**Aim of the exercise**
How do the lines below between the ones holding "Within rSCAN, YRuPO" and "equals 9.880 GPa.", inclusive, read? Give them again exactly, with no other lines.

Dataset entries
────────────────────
TiRu3C2N2 (I4/mmm) was studied in r2SCAN-L, where its DOS within ~0.2 eV of E$_{F}$ equals 0.971 states/eV per atom.

When ZrN (Fm-3m) is measured, the plasma energy is 8.08 eV (film, Drude-Lorentz fit to a published dielectric function) and the plasma energy is 8.07 eV (at room temperature, by spectroscopic ellipsometry, on an epitaxial film). rock salt ZrN (Fm$\bar{3}$m) (+1.2% uniaxial strain along [001]) was studied in r2SCAN, where its DOS within ~0.2 eV of E$_{F}$ equals 0.329 states/eV per atom, its average v$_{F}$ equals 10.25 10⁵ m/s, its direction-averaged Drude plasma frequency equals 8.853 eV, its ω$_{p}$ (basal plane) equals 8.903 eV, its free-carrier plasma energy in the c direction equals 8.752 eV and its (ρλ)_avg over directions equals 6.735 10⁻¹⁶ Ω m².

Hf3S4Te2 (C2/m) (+2% biaxial strain in the (100) plane, other dimensions held) was studied in r2SCAN+D3(BJ), where its DOS within ~0.2 eV of E$_{F}$ equals 0.056 states/eV per atom, its strain energy equals 5.158 meV atom⁻¹ and its average in-plane stress (σ$_{xx}$ + σ$_{yy}$)/2 (tensile > 0) equals 1.547 GPa.

Within rSCAN, YRuPO (P4/nmm) is found to have a DOS within ~0.2 eV of E$_{F}$ of 0.288 states/eV per atom.

Hf2Ti2O (P4/mmm) (+2% uniaxial strain along [110]) was studied in MGGAC, where its DOS within ~0.2 eV of E$_{F}$ equals 0.623 states/eV per atom.

LaCu$_{2}$Ga$_{2}$ (I4/mmm) was studied in revTPSS, where its DOS within ~0.2 eV of E$_{F}$ equals 0.586 states/eV per atom.

Within PBEsol, Mg$_{2}$CoSn (P6$_{3}$/mmc) (+2% uniaxial strain along [11-20], other dimensions held) is found to have a DOS within ~0.2 eV of E$_{F}$ of 0.604 states/eV per atom, a strain energy of 3.758 meV atom⁻¹ and a stress along the uniaxial loading direction (positive for tension) of 3.062 GPa.

Within PBEsol, YGe$_{3}$ (Cmcm) (+2% uniaxial strain along [010]) is found to have a DOS within ~0.2 eV of E$_{F}$ of 0.300 states/eV per atom, a strain energy of 3.018 meV atom⁻¹ and a stress along the uniaxial loading direction (positive for tension) of 2.406 GPa.

CrB$_{4}$ (Immm) (+1.6% biaxial strain in the (001) plane) was studied in r2SCAN+rVV10, where its DOS within ~0.2 eV of E$_{F}$ equals 0.123 states/eV per atom, its strain energy equals 7.503 meV atom⁻¹ and its average in-plane stress (σ$_{xx}$ + σ$_{yy}$)/2 (tensile > 0) equals 9.880 GPa.

Within N12, Ni2AgGe (P4/mmm) (remark: doubtful: it relaxed to a cell whose proportions differ from the given one's by over 8%) is found to have a DOS within ~0.2 eV of E$_{F}$ of 0.553 states/eV per atom and an average v$_{F}$ of 3.603 10⁵ m/s.

OsOBr$_{2}$ (Immm) was studied in HSE06+D3(BJ), where its DOS within ~0.2 eV of E$_{F}$ equals 0.176 states/eV per atom and its average v$_{F}$ equals 10.12 10⁵ m/s.

Within r2SCAN, Mg$_{4}$YSc$_{3}$Ir$_{2}$ (Amm2) (-2.25% biaxial strain in the (010) plane) is found to have a DOS within ~0.2 eV of E$_{F}$ of 0.466 states/eV per atom, a strain energy of 4.781 meV atom⁻¹ and an average in-plane stress (σ$_{xx}$ + σ$_{yy}$)/2 (tensile > 0) of -1.813 GPa.

LuAu$_{4}$Sn (P6/mmm) was studied in TASK, where its DOS within ~0.2 eV of E$_{F}$ equals 0.352 states/eV per atom.

Within LDA, Co$_{2}$Si (Fm$\bar{3}$m) is found to have a DOS within ~0.2 eV of E$_{F}$ of 1.474 states/eV per atom, an average v$_{F}$ of 2.963 10⁵ m/s, a spin polarization ratio near the Fermi energy of -22.70 % and a maximum spin magnetic moment on a single atom of 0.180 μ_B.

Within HSE03, ScNi$_{4}$Pb (Cmmm) is found to have a DOS within ~0.2 eV of E$_{F}$ of 0.642 states/eV per atom.

Ta$_{2}$InAl (I$\bar{4}$m2) was studied in LDA, where its DOS within ~0.2 eV of E$_{F}$ equals 0.624 states/eV per atom and its average v$_{F}$ equals 4.032 10⁵ m/s.

Within rMS-RPBEl, SnSi3CGe3 (P3m1) is found to have a DOS within ~0.2 eV of E$_{F}$ of 0.038 states/eV per atom.

RhNi$_{2}$Ag$_{3}$ (P4/mmm) (on the lattice of RhNi2Zn3) was studied in LDA, where its DOS within ~0.2 eV of E$_{F}$ equals 1.352 states/eV per atom, its spin polarization ratio near the Fermi energy equals -17.76 % and its maximum spin magnetic moment on a single atom equals 0.291 μ_B.

Within r2SCAN+rVV10, Hf$_{5}$Cr (P4/mmm) is found to have a DOS within ~0.2 eV of E$_{F}$ of 1.145 states/eV per atom, a spin polarization ratio near the Fermi energy of -21.04 % and a maximum spin magnetic moment on a single atom of 2.567 μ_B.

Ti$_{4}$CuInC$_{2}$ (P$\bar{6}$m2) was studied in SCAN, where its DOS within ~0.2 eV of E$_{F}$ equals 0.720 states/eV per atom.

Fe2Si (P-3m1) was studied in HSE06 (remark: doubtful: the cells may be in different spin or electronic states, so their differences needn't come from the stated change), where its DOS within ~0.2 eV of E$_{F}$ equals 0.432 states/eV per atom, its spin polarization ratio near the Fermi energy equals -50.27 % and its maximum spin magnetic moment on a single atom equals 3.092 μ_B.

CaGe$_{2}$Zn$_{2}$ (I4/mmm) (on the lattice of CaCu2Zn2) was studied in vdW-DF2, where its DOS within ~0.2 eV of E$_{F}$ equals 0.402 states/eV per atom.

MoRu3 (I4/mmm) was studied in HSE06, where its DOS within ~0.2 eV of E$_{F}$ equals 0.659 states/eV per atom and its average v$_{F}$ equals 6.436 10⁵ m/s.

LaCoNiP$_{2}$ (I$\bar{4}$m2) (+2% biaxial strain in the (001) plane) was studied in PBEsol, where its DOS within ~0.2 eV of E$_{F}$ equals 0.932 states/eV per atom, its spin polarization ratio near the Fermi energy equals -30.09 %, its maximum spin magnetic moment on a single atom equals 0.531 μ_B, its strain energy equals 2.647 meV atom⁻¹ and its average in-plane stress (σ$_{xx}$ + σ$_{yy}$)/2 (tensile > 0) equals 1.257 GPa.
────────────────────
**Response area**
Within rSCAN, YRuPO (P4/nmm) is found to have a DOS within ~0.2 eV of E$_{F}$ of 0.288 states/eV per atom.

Hf2Ti2O (P4/mmm) (+2% uniaxial strain along [110]) was studied in MGGAC, where its DOS within ~0.2 eV of E$_{F}$ equals 0.623 states/eV per atom.

LaCu$_{2}$Ga$_{2}$ (I4/mmm) was studied in revTPSS, where its DOS within ~0.2 eV of E$_{F}$ equals 0.586 states/eV per atom.

Within PBEsol, Mg$_{2}$CoSn (P6$_{3}$/mmc) (+2% uniaxial strain along [11-20], other dimensions held) is found to have a DOS within ~0.2 eV of E$_{F}$ of 0.604 states/eV per atom, a strain energy of 3.758 meV atom⁻¹ and a stress along the uniaxial loading direction (positive for tension) of 3.062 GPa.

Within PBEsol, YGe$_{3}$ (Cmcm) (+2% uniaxial strain along [010]) is found to have a DOS within ~0.2 eV of E$_{F}$ of 0.300 states/eV per atom, a strain energy of 3.018 meV atom⁻¹ and a stress along the uniaxial loading direction (positive for tension) of 2.406 GPa.

CrB$_{4}$ (Immm) (+1.6% biaxial strain in the (001) plane) was studied in r2SCAN+rVV10, where its DOS within ~0.2 eV of E$_{F}$ equals 0.123 states/eV per atom, its strain energy equals 7.503 meV atom⁻¹ and its average in-plane stress (σ$_{xx}$ + σ$_{yy}$)/2 (tensile > 0) equals 9.880 GPa.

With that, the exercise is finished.